Problem to work on: Range to reproduce from the entries below: the line with "Bi2AuAgK4; C2/m, #12;", the line with "Task: estimate the r²SCAN result for hexagonal", and every line in between. Give them exactly and give nothing else.
- - - - -
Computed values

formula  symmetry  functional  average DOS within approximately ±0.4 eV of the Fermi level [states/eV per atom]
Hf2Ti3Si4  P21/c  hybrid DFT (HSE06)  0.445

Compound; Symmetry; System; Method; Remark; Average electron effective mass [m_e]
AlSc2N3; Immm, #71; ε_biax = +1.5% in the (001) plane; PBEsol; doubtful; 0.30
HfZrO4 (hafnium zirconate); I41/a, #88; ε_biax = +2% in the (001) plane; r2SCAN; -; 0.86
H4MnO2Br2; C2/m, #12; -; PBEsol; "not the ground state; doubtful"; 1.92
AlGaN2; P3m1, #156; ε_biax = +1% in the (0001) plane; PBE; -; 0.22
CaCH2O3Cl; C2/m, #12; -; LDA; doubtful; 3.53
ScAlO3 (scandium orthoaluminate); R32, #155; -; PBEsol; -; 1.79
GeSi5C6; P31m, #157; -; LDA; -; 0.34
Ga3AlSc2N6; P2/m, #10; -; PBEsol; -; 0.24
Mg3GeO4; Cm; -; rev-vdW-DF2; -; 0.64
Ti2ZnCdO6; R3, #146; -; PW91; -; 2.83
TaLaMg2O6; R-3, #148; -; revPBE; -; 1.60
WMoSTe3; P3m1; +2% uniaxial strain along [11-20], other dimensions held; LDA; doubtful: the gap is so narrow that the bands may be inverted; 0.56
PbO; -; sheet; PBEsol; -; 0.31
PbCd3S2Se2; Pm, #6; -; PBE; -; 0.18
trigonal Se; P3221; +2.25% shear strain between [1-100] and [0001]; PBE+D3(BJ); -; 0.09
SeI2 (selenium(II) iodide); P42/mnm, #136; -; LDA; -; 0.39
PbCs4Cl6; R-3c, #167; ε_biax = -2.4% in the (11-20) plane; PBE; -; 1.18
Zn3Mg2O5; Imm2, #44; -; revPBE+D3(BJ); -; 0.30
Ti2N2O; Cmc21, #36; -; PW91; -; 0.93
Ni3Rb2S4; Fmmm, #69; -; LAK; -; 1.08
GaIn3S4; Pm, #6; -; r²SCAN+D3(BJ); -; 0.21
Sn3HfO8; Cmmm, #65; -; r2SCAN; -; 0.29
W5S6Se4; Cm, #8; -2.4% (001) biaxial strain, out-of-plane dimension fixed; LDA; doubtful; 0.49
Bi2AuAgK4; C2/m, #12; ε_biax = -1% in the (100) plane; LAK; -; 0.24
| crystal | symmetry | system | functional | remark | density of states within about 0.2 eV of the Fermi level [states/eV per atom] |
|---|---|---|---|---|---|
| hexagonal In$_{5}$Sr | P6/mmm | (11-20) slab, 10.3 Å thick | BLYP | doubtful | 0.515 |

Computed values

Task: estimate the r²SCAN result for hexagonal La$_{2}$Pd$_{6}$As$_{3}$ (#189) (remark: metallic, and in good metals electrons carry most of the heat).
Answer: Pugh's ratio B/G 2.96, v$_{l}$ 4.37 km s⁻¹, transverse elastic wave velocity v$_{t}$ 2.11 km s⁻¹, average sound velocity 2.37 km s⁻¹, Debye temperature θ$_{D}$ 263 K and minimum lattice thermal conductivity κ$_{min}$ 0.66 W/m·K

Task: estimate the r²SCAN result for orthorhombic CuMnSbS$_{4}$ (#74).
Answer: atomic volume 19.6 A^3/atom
- - - - -
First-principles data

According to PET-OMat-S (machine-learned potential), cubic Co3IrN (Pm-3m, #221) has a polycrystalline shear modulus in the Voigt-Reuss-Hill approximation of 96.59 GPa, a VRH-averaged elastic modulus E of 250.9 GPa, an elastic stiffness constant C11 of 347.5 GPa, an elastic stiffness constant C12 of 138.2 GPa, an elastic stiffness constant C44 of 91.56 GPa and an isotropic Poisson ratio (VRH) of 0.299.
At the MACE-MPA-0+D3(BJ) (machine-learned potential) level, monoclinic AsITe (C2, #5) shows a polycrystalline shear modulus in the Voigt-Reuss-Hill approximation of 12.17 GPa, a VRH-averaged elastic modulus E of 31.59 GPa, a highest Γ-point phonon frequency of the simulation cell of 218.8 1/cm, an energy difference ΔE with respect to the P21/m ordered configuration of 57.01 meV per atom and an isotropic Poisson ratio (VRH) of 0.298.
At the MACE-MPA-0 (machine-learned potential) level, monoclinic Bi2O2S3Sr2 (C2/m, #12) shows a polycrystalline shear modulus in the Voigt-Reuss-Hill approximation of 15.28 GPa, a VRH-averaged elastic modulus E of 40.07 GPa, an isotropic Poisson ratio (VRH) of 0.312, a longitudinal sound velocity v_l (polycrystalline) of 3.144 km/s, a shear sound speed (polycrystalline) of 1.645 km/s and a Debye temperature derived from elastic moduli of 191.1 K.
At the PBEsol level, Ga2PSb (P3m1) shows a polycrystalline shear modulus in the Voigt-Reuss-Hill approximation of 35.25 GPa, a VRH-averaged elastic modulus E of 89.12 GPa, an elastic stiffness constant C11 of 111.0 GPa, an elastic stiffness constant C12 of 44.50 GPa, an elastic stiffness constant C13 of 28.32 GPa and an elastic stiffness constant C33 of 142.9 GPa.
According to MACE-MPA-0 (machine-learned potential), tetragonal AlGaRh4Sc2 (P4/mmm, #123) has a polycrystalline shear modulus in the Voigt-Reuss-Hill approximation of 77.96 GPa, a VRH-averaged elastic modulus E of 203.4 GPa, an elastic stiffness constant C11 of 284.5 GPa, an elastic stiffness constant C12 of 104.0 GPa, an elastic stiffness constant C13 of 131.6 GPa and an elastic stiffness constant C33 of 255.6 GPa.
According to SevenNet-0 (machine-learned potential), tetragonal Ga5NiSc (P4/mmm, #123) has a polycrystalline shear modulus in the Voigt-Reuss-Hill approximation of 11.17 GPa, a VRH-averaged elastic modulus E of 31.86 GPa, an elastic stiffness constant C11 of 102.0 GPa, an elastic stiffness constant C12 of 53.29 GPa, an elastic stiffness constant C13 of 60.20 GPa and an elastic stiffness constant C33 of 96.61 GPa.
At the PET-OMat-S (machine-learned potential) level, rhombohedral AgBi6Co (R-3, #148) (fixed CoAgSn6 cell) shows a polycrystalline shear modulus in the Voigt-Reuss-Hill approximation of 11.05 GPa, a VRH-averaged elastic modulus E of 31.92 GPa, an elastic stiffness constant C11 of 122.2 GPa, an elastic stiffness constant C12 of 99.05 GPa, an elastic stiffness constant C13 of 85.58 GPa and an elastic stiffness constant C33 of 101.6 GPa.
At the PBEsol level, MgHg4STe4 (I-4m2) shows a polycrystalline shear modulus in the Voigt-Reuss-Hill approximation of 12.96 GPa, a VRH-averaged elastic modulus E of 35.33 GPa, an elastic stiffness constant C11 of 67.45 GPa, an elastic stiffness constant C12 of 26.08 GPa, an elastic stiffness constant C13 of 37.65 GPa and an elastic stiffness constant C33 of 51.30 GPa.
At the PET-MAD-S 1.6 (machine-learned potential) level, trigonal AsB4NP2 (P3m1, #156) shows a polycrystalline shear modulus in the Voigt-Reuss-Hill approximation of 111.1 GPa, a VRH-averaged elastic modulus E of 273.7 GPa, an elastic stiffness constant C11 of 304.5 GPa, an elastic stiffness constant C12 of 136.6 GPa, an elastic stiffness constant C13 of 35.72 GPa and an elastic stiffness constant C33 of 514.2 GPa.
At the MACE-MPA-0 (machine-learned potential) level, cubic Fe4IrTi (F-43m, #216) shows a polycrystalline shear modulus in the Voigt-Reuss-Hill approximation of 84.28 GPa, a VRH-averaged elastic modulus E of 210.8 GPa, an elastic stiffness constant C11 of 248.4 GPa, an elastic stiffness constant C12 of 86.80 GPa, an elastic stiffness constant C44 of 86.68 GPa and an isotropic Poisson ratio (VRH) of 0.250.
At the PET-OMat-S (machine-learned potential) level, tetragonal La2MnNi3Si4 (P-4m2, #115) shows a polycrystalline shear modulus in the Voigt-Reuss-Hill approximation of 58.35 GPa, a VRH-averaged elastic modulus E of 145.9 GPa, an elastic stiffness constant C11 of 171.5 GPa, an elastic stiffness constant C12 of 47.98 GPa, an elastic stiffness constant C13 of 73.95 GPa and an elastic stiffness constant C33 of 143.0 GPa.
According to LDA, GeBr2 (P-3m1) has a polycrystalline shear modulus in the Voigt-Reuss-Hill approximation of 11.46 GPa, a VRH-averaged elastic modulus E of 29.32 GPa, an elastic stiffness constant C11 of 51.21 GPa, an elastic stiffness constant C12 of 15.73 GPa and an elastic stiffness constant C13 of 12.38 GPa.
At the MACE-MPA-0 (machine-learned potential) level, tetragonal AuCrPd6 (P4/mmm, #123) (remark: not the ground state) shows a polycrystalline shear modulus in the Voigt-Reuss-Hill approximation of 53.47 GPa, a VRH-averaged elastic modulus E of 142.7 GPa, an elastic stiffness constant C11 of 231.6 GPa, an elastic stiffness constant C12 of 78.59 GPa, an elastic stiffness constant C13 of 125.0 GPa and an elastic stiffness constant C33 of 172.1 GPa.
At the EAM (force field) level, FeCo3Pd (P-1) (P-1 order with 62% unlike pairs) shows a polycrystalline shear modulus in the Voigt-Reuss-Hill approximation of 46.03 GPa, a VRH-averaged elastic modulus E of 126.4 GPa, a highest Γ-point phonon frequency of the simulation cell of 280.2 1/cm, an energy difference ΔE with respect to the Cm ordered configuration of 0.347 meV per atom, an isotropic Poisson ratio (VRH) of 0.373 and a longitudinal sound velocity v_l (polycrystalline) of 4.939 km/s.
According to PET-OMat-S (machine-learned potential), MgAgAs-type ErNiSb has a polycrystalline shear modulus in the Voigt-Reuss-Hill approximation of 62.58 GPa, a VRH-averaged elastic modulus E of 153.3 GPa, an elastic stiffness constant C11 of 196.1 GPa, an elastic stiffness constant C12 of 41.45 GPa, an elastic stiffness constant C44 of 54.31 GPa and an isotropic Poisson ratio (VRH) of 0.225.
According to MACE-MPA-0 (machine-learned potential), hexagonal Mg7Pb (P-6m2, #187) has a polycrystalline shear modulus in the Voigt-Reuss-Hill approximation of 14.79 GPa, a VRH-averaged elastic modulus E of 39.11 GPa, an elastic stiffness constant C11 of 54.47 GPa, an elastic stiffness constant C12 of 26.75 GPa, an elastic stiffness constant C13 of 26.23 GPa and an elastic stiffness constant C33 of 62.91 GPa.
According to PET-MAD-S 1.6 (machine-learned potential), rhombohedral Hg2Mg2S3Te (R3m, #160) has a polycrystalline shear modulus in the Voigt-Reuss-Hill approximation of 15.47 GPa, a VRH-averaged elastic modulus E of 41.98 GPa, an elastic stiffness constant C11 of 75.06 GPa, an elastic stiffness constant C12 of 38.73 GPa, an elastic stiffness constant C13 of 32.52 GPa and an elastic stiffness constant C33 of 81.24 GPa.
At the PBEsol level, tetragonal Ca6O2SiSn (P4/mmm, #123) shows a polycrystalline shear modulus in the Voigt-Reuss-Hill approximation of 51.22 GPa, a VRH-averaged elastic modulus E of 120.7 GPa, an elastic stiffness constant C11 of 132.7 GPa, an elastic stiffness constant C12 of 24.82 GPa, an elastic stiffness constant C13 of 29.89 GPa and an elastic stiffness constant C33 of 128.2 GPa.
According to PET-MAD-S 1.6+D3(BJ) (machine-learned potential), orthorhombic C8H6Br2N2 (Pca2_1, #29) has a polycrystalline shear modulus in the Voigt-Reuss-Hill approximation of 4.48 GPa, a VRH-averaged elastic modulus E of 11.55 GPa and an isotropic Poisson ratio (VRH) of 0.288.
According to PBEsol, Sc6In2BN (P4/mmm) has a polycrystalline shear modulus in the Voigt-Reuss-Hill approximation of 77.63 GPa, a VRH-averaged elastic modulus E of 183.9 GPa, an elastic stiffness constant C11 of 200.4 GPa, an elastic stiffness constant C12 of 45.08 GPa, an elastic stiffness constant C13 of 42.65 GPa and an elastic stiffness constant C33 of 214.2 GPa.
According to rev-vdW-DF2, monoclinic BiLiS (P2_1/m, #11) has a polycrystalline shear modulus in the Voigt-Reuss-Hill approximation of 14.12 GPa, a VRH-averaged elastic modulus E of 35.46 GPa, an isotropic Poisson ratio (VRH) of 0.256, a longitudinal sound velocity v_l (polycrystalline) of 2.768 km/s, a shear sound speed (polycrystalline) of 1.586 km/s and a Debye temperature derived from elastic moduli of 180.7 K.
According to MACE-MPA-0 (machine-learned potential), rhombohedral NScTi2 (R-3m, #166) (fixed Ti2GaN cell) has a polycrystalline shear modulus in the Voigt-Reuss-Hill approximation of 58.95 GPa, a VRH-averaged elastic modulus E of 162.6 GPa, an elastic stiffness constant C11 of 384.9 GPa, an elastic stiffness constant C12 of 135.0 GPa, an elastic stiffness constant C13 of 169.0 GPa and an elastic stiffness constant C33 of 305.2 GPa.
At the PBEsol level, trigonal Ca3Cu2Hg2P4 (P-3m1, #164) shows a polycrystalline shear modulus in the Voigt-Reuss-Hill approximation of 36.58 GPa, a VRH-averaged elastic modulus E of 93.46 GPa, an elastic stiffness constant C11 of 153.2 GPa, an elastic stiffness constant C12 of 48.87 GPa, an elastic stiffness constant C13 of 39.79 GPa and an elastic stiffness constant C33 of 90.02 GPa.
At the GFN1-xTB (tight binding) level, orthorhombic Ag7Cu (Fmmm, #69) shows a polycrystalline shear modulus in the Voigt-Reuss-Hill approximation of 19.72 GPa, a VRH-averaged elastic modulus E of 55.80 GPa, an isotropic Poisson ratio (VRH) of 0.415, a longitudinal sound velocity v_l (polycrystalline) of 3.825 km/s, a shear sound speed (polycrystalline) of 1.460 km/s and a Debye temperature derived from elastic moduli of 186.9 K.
- - - - -
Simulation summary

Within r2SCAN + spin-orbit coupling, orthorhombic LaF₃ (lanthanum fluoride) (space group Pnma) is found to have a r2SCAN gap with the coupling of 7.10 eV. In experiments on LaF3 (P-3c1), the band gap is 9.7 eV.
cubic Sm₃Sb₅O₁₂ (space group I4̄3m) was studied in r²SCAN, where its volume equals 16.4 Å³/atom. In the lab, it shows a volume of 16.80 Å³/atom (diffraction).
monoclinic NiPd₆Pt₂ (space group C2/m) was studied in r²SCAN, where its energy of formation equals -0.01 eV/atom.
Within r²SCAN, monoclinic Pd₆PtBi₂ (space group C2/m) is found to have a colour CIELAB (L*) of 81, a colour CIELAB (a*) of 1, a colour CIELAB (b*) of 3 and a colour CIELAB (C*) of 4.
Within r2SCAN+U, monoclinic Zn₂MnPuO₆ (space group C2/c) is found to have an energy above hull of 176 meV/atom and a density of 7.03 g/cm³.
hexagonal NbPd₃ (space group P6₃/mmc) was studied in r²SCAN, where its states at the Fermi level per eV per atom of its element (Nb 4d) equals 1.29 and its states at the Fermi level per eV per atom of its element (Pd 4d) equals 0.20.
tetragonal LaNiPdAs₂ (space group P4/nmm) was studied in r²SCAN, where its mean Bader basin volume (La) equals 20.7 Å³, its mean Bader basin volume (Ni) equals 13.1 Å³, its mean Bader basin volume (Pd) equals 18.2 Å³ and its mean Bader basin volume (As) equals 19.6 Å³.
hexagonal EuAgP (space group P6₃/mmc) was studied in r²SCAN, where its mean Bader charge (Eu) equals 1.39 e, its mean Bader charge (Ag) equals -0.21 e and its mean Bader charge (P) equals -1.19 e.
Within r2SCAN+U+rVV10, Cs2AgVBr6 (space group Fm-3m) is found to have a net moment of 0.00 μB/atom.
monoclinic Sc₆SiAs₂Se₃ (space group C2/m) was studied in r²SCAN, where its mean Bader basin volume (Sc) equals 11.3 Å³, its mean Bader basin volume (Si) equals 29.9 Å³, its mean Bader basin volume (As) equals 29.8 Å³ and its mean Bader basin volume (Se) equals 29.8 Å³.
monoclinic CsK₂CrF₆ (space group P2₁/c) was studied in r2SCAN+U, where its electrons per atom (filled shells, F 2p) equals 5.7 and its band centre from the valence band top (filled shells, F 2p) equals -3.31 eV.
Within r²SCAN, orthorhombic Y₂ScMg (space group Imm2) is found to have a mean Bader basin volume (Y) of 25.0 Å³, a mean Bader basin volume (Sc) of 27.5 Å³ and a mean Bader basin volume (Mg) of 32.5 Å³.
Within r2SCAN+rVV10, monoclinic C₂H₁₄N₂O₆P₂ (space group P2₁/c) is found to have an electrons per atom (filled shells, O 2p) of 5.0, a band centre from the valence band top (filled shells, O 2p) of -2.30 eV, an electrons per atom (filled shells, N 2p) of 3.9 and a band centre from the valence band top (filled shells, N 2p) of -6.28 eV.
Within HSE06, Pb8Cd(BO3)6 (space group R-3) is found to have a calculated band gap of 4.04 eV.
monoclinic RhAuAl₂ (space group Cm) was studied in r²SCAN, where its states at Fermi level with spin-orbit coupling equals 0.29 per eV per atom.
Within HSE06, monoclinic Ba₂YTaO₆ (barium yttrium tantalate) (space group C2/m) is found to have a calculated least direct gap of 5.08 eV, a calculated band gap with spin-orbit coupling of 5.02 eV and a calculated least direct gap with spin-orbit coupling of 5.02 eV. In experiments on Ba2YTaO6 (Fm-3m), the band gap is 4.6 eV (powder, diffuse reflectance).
- - - - -
Task solution:
Bi2AuAgK4; C2/m, #12; ε_biax = -1% in the (100) plane; LAK; -; 0.24
| crystal | symmetry | system | functional | remark | density of states within about 0.2 eV of the Fermi level [states/eV per atom] |
|---|---|---|---|---|---|
| hexagonal In$_{5}$Sr | P6/mmm | (11-20) slab, 10.3 Å thick | BLYP | doubtful | 0.515 |

Computed values

Task: estimate the r²SCAN result for hexagonal La$_{2}$Pd$_{6}$As$_{3}$ (#189) (remark: metallic, and in good metals electrons carry most of the heat).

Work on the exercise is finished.